EXCERPT PROVIDED:
┏━━
Types of treated water: hard water 1, hard water 2

Mixing percentage of ammonia in mixed gas: 70 %

Flow rate of treated water: 2.6 L/min

Flow rate of mixed gas: 0.03 L/min

Measurement items of sample water: pH, Ca hardness (mg/L), total carbonic acid concentration (mg/L)



[0171] Experimental results of Experimental Example 4 are shown in Figs. 15A, 15B, 15C, and 15D.

[0172] In Fig. 15A, the horizontal axis represents the operating time (minutes) of the pump 66, and the vertical axis represents the crystallization rate (%) of the sample water. In Fig. 15B, the horizontal axis represents the operating time (minutes) of the pump 66, and the vertical axis represents the Ca hardness (mg/L) of the sample water. In Fig. 15C, the horizontal axis represents the operating time (minutes) of the pump 66, and the vertical axis represents the pH of the sample water. Fig. 15D is a graph of Fig. 15B in which the total carbonic acid concentration (mg/L) is added to the vertical axis.

[0173] As shown in Figs. 15A and 15B, in both the hard water 1 and the hard water 2, the crystallization rate increases and the Ca hardness decreases as the operating time elapses. This reveals that the metal component Ca2+ dissolved in the hard water is crystallized as CaCO3 due to introduction of the fine bubbles using the mixed gas.
┗━━
WHAT YOU HAVE TO DO:
Answer these using the text on Experimental Example 4.
1. What is the mixing percentage of ammonia in the mixed gas?
2. What does the vertical axis of Fig. 15C represent?
3. As what is the metal component Ca2+ dissolved in the hard water crystallized?

EXERCISE DATA:
┏━━
r2SCAN run on O6 Sc1 Y3 (#148), Na dopant on a Sc site (site 1 of 2), 1/4 substitution finished: unit-cell edge length a = 9.470 Å, unit-cell edge length c = 11.01 Å, mean distance between the dopant and its 6 nearest neighbours = 2.263 Å, change in average atomic volume = 1.067 %
r2SCAN run on Mo7 N8 Ti1 (#187), C dopant on a N site (site 4 of 4), doped with 12.5% carbon finished: unit-cell edge length a = 2.856 Å, unit-cell edge length c = 22.71 Å, mean distance between the dopant and its 6 nearest neighbours = 2.162 Å, change in average atomic volume = 0.899 %
r2SCAN run on delafossite silver indium oxide, Te dopant on an Ag site, doped with 14.3% tellurium finished: unit-cell edge length a = 3.282 Å, unit-cell edge length c = 19.18 Å, mean distance between the dopant and its 2 nearest neighbours = 2.174 Å, change in average atomic volume = 1.066 %
PBEsol run on Co4 Ir1 Pt1 (#5) finished: unit-cell edge length a = 4.464 Å, b-axis lattice constant = 7.739 Å, unit-cell edge length c = 4.415 Å, mass per unit volume = 14.39 g/cm^3, average nearest-neighbour interatomic distance = 2.516 Å, mean interatomic distance between platinum and its 12 nearest neighbouring atoms = 2.577 Å
r2SCAN run on Al2 Bi1 Pd9 (#123), Ni dopant on a Pd site (site 1 of 4), 1/36 substitution finished: unit-cell edge length a = 3.950 Å, unit-cell edge length c = 11.77 Å, mean distance between the dopant and its 12 nearest neighbours = 2.838 Å, change in average atomic volume = -0.611 %
r2SCAN run on Ni1 O6 Pb2 Pt1 (#146) (remark: not the ground state) finished: unit-cell edge length a = 5.567 Å, unit-cell edge length c = 13.91 Å
r2SCAN run on Zr2Zn3Ga3 (Pmmm), Si substituting for Ga (next to 2 Ga, 6 Zn and 4 Zr), 1 in 12 finished: unit-cell edge length a = 3.989 Å, b-axis lattice constant = 4.021 Å, unit-cell edge length c = 8.154 Å, mean distance between the dopant and its 12 nearest neighbours = 2.844 Å, change in average atomic volume = -0.480 %
r2SCAN run on 4H-Ge (P63/mmc), Cr substituting for Ge (site 2 of 2), 1 in 32 finished: unit-cell edge length a = 4.006 Å, unit-cell edge length c = 13.16 Å, mean distance between the dopant and its 4 nearest neighbours = 2.453 Å, change in average atomic volume = 0.328 %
┗━━
ANSWER TO THE EXERCISE:
1. 70 %
2. The pH of the sample water
3. CaCO3